(Directions): Everything in the listing beneath must be transcribed exactly.

(Given entries Opens)

Simulation summary

B1 AlN by DFT-PBEsol (remark: doubtful) → total energy per atom referenced to the wurtzite (B4) structure 92.79 meV atom⁻¹
tetragonal Li4NaF5 [I4/mmm] by DFT-PBEsol → G_VRH 42.86 GPa, Hill-averaged Young's modulus 104.6 GPa, elastic modulus C11 117.5 GPa, elastic modulus C12 30.44 GPa, elastic modulus C13 36.17 GPa
hexagonal BN [P-6m2], at 4 GPa by HSE06@PBE → calculated VBM–CBM gap 5.61 eV; vs experiment: BN (P-6m2) at ambient pressure: optical gap = 6.04 eV (deep-UV cryogenic micro-photoluminescence of the exciton)
monoclinic HfTiNb2Si4 [Pm], -0.75% biaxial strain in the (100) plane by DFT-PBEsol → average volume per atom 15.2 Å3/atom
zeta-Nb2O5 by DFT (r2SCAN) → volumetric mass density 5.225 g/cm^3, mean NN distance 1.859 Å, lattice parameter along the a axis 12.80 Å, b 4.891 Å, c lattice constant 5.577 Å, β (conventional cell) 104.5 °; vs experiment: density = 5.29 g/cm³ (B, X-ray), a = 12.73 Å (crystal structure determination, on the paper's own axes)
Ga6AlP7 [R3m] by DFT-PBE → orientationally averaged effective hole mass (harmonic average) 0.223 m_e
Hf2ZrNbSe8 [P-4m2] by MACE-MPA-0 (machine-learned potential) → lowest q = 0 optical phonon frequency ν_opt (minus sign if imaginary) -34.42 cm⁻¹
orthorhombic Ta2WMoSe8 [Pmm2], +3.6% biaxial strain in the (010) plane by r2SCAN+rVV10 (remark: doubtful) → density of states within about 0.4 eV of the Fermi energy 0.421 states/eV per atom
monoclinic ZrNbO4 [P2_1] by MACE-MPA-0 (machine-learned potential) → lowest q = 0 optical phonon frequency ν_opt (minus sign if imaginary) 103.3 cm⁻¹
hexagonal Ru5Ir [P-6m2], +2.4% uniaxial strain along [1-100] by DFT (LDA) (remark: doubtful: the k-mesh, or the interpolation on it, may be too coarse) → density of states within about 0.2 eV of the Fermi energy 0.814 states/eV per atom
luzonite Ga3AlAs4 [P-43m], at 6 GPa by hybrid DFT (HSE06) → calculated VBM–CBM gap 1.95 eV; vs experiment: Ga0.75Al0.25As (alloy, F-43m): band gap = 1.81 eV (film, 300 K, direct, reflectivity)
monoclinic GaAl2BP4 [Pm] by DFT-PBE → volumetric mass density 2.921 g/cm^3, mean NN distance 2.189 Å, lattice parameter along the a axis 6.126 Å, b 3.685 Å, c lattice constant 6.506 Å, β (conventional cell) 90.03 °
Ti3Ni3Al2 [Pm], -1% uniaxial strain along [001] by DFT-PBEsol → lattice parameter along the a axis 5.073 Å, b 4.182 Å, c lattice constant 5.248 Å, volumetric mass density 5.866 g/cm^3, mean NN distance 2.504 Å, min. Ti–1NN distance 2.493 Å
tetragonal GeSiO4 [I-4], +1.5% biaxial strain in the (001) plane by HSE06@PBE → calculated VBM–CBM gap 6.49 eV
trigonal Sb4SeS [P-3m1], on the lattice of Bi4SeS by optB88-vdW (remark: doubtful) → density of states within about 0.4 eV of the Fermi energy 0.482 states/eV per atom
trigonal ZrSi3C4 [P3m1] by revPBE → orientationally averaged effective hole mass (harmonic average) 2.099 m_e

(Given entries Closes)

(Task response):
Simulation summary

B1 AlN by DFT-PBEsol (remark: doubtful) → total energy per atom referenced to the wurtzite (B4) structure 92.79 meV atom⁻¹
tetragonal Li4NaF5 [I4/mmm] by DFT-PBEsol → G_VRH 42.86 GPa, Hill-averaged Young's modulus 104.6 GPa, elastic modulus C11 117.5 GPa, elastic modulus C12 30.44 GPa, elastic modulus C13 36.17 GPa
hexagonal BN [P-6m2], at 4 GPa by HSE06@PBE → calculated VBM–CBM gap 5.61 eV; vs experiment: BN (P-6m2) at ambient pressure: optical gap = 6.04 eV (deep-UV cryogenic micro-photoluminescence of the exciton)
monoclinic HfTiNb2Si4 [Pm], -0.75% biaxial strain in the (100) plane by DFT-PBEsol → average volume per atom 15.2 Å3/atom
zeta-Nb2O5 by DFT (r2SCAN) → volumetric mass density 5.225 g/cm^3, mean NN distance 1.859 Å, lattice parameter along the a axis 12.80 Å, b 4.891 Å, c lattice constant 5.577 Å, β (conventional cell) 104.5 °; vs experiment: density = 5.29 g/cm³ (B, X-ray), a = 12.73 Å (crystal structure determination, on the paper's own axes)
Ga6AlP7 [R3m] by DFT-PBE → orientationally averaged effective hole mass (harmonic average) 0.223 m_e
Hf2ZrNbSe8 [P-4m2] by MACE-MPA-0 (machine-learned potential) → lowest q = 0 optical phonon frequency ν_opt (minus sign if imaginary) -34.42 cm⁻¹
orthorhombic Ta2WMoSe8 [Pmm2], +3.6% biaxial strain in the (010) plane by r2SCAN+rVV10 (remark: doubtful) → density of states within about 0.4 eV of the Fermi energy 0.421 states/eV per atom
monoclinic ZrNbO4 [P2_1] by MACE-MPA-0 (machine-learned potential) → lowest q = 0 optical phonon frequency ν_opt (minus sign if imaginary) 103.3 cm⁻¹
hexagonal Ru5Ir [P-6m2], +2.4% uniaxial strain along [1-100] by DFT (LDA) (remark: doubtful: the k-mesh, or the interpolation on it, may be too coarse) → density of states within about 0.2 eV of the Fermi energy 0.814 states/eV per atom
luzonite Ga3AlAs4 [P-43m], at 6 GPa by hybrid DFT (HSE06) → calculated VBM–CBM gap 1.95 eV; vs experiment: Ga0.75Al0.25As (alloy, F-43m): band gap = 1.81 eV (film, 300 K, direct, reflectivity)
monoclinic GaAl2BP4 [Pm] by DFT-PBE → volumetric mass density 2.921 g/cm^3, mean NN distance 2.189 Å, lattice parameter along the a axis 6.126 Å, b 3.685 Å, c lattice constant 6.506 Å, β (conventional cell) 90.03 °
Ti3Ni3Al2 [Pm], -1% uniaxial strain along [001] by DFT-PBEsol → lattice parameter along the a axis 5.073 Å, b 4.182 Å, c lattice constant 5.248 Å, volumetric mass density 5.866 g/cm^3, mean NN distance 2.504 Å, min. Ti–1NN distance 2.493 Å
tetragonal GeSiO4 [I-4], +1.5% biaxial strain in the (001) plane by HSE06@PBE → calculated VBM–CBM gap 6.49 eV
trigonal Sb4SeS [P-3m1], on the lattice of Bi4SeS by optB88-vdW (remark: doubtful) → density of states within about 0.4 eV of the Fermi energy 0.482 states/eV per atom
trigonal ZrSi3C4 [P3m1] by revPBE → orientationally averaged effective hole mass (harmonic average) 2.099 m_e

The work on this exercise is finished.